> _Exercise 1_
Going by the Mandelstam text below, explain in one sentence why he brought the Mandelstam variables into particle physics.
> _Exercise 2_
List all the people named in the Mandelstam text, leaving out names that show up only as part of a technical term.

> _Source document_

Stanley Mandelstam (born 12 December 1928) is a South African-born American theoretical physicist. He introduced the relativistically invariant Mandelstam variables into particle physics in 1958 as a convenient coordinate system for formulating his double dispersion relations. The double dispersion relations were a central tool in the bootstrap program which sought to formulate a consistent theory of infinitely many particle types of increasing spin.

Mandelstam, along with Tullio Regge, did the initial development of the Regge theory of strong interaction phenomenology. He reinterpreted the analytic growth rate of the scattering amplitude as a function of the cosine of the scattering angle as the power law for the falloff of scattering amplitudes at high energy. Along with the double dispersion relation, Regge theory allowed theorists to find sufficient analytic constraints on scattering amplitudes of bound states to formulate a theory in which there are infinitely many particle types, none of which are fundamental.

After Veneziano constructed the first tree-level scattering amplitude describing infinitely many particle types, what was recognized almost immediately as a string scattering amplitude, Mandelstam continued to make crucial contributions. He interpreted the Virasoro algebra discovered in consistency conditions as a geometrical symmetry of a world-sheet conformal field theory, formulating string theory in terms of two dimensional quantum field theory. He used the conformal invariance to calculate tree level string amplitudes on many worldsheet domains. Mandelstam was the first to explicitly construct the fermion scattering amplitudes in the Ramond and Neveu–Schwarz sectors of superstring theory, and later gave arguments for the finiteness of string perturbation theory.

> _Given data_
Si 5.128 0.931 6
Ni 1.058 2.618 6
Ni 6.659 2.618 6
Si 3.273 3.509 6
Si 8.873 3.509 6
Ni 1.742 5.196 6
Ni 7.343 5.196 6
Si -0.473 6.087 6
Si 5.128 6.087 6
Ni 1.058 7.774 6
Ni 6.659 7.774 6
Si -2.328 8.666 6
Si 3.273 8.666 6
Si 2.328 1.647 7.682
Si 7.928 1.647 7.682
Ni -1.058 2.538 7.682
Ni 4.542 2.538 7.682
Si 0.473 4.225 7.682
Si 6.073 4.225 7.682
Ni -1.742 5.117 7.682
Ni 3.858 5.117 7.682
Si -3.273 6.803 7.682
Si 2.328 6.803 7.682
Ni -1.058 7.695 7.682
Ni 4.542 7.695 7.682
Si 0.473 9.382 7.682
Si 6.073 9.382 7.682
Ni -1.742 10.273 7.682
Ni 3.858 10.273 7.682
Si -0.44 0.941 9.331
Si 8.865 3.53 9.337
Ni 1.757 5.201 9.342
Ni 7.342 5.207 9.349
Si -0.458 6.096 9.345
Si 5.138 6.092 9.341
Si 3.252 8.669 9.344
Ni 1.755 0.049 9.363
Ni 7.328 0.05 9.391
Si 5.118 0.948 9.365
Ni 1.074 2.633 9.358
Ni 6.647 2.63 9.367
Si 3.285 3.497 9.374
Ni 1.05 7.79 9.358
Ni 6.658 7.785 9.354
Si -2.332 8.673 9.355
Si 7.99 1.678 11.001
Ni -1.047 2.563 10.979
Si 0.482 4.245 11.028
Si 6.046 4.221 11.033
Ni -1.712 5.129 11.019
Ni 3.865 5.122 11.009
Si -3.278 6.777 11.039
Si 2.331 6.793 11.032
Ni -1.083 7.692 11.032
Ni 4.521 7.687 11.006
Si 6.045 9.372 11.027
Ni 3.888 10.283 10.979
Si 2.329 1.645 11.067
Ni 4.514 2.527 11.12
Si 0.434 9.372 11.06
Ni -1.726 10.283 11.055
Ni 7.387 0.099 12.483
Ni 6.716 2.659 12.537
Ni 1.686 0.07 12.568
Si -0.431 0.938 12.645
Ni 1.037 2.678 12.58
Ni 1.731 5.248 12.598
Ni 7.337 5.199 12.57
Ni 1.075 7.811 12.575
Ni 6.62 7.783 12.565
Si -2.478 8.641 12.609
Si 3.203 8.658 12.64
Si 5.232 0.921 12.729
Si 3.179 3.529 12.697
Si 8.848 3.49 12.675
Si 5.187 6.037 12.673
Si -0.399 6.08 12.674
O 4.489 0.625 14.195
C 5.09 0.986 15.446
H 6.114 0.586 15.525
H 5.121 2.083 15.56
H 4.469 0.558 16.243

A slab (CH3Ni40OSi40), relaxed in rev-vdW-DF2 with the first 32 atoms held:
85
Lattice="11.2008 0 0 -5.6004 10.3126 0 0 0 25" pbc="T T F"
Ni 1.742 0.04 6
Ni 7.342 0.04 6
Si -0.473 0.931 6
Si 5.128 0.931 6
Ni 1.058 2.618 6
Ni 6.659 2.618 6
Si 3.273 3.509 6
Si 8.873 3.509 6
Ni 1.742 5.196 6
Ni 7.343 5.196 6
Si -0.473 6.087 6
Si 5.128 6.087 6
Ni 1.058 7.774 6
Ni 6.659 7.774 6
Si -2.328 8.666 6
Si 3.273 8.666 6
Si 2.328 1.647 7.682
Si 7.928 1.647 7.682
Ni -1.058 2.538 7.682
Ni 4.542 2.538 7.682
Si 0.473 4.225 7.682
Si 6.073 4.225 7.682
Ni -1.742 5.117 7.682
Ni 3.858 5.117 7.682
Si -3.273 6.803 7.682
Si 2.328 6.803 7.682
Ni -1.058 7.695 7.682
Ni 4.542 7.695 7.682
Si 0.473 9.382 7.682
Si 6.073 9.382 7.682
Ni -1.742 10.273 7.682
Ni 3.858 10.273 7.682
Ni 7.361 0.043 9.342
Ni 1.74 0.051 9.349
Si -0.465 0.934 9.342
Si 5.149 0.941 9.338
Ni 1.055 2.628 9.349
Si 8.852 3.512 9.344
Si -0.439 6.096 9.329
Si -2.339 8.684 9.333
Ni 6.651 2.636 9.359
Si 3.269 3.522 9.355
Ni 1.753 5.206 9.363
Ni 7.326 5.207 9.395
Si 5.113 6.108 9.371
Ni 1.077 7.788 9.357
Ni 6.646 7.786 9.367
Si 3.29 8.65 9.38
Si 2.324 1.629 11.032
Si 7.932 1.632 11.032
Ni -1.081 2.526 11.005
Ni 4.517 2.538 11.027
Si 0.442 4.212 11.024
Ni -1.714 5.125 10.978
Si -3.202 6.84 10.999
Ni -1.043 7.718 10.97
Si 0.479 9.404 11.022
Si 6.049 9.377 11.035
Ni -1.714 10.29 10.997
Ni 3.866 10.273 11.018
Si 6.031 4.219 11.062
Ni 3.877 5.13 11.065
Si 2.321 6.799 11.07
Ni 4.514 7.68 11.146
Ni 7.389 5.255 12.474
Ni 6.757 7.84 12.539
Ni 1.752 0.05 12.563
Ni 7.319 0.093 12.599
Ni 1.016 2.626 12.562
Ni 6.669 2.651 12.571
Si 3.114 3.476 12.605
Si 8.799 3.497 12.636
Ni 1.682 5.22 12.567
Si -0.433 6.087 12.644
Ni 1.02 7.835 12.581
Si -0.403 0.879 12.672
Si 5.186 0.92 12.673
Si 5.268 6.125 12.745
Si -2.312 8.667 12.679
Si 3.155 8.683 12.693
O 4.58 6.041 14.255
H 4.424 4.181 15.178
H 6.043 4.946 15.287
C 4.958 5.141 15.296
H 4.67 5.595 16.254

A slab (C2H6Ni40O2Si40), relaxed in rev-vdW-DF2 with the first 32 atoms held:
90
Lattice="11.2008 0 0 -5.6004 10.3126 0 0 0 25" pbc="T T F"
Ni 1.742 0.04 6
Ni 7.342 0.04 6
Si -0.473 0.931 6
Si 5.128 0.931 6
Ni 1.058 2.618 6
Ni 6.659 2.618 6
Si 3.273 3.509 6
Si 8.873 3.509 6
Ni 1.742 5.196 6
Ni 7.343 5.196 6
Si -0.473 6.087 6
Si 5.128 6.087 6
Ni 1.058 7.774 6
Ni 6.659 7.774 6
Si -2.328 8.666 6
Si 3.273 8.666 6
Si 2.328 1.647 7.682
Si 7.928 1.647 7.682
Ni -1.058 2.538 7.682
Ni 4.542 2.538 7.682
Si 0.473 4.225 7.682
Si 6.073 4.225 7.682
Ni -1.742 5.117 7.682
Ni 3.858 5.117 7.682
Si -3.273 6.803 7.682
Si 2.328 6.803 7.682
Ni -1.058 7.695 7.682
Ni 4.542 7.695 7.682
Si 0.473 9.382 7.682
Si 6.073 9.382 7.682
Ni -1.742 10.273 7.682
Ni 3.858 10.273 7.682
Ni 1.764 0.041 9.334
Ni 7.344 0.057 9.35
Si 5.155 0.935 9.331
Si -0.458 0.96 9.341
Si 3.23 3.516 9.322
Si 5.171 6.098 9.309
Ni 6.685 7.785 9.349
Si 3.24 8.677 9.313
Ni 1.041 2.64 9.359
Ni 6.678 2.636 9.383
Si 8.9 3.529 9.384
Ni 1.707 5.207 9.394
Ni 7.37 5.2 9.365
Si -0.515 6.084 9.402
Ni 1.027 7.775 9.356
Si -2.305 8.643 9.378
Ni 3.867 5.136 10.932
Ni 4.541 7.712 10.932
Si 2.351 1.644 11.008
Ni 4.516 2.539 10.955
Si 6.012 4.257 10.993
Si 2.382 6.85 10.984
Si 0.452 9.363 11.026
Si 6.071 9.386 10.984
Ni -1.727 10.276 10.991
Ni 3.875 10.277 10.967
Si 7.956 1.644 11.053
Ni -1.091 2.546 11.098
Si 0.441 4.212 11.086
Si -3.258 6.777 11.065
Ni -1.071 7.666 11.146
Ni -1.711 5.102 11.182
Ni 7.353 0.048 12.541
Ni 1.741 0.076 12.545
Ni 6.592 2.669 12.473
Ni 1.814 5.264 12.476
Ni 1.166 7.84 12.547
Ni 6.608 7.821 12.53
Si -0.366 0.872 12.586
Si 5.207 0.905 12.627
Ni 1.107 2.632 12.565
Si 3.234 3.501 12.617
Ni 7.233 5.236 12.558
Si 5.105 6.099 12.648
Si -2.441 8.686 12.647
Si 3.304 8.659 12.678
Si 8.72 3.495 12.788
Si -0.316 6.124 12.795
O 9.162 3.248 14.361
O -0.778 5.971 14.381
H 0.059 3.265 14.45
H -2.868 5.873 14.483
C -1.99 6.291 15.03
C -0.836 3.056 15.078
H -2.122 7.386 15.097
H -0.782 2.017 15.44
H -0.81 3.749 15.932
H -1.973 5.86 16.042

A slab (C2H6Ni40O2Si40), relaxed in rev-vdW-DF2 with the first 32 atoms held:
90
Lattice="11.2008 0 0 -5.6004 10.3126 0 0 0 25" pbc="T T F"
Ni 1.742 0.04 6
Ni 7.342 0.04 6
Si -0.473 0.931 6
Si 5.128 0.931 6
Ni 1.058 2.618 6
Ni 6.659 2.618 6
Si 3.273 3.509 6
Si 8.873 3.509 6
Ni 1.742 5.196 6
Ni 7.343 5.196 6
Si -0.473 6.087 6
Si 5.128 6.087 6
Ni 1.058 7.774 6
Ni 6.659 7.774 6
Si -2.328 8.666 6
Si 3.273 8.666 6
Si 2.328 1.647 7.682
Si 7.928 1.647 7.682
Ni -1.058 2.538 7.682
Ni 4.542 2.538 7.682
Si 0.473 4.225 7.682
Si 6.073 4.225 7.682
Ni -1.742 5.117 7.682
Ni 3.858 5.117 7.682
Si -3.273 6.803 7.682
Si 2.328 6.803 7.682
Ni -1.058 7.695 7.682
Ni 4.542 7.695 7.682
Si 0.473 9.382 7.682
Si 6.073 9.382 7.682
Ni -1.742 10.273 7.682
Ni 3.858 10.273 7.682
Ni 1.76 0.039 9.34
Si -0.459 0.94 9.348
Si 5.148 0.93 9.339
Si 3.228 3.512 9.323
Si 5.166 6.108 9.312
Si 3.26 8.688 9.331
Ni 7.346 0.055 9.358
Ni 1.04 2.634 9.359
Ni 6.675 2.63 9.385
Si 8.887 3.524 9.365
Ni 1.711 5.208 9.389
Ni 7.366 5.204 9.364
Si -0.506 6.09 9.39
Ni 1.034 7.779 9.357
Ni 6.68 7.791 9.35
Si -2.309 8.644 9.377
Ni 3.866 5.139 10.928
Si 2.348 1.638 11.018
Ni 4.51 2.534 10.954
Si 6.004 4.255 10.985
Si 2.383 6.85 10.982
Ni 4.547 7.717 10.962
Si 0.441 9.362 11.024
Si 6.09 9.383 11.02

> _Task solution 1_
He introduced them to serve as a convenient coordinate system for formulating his double dispersion relations.

> _Task solution 2_
Stanley Mandelstam, Tullio Regge and Veneziano.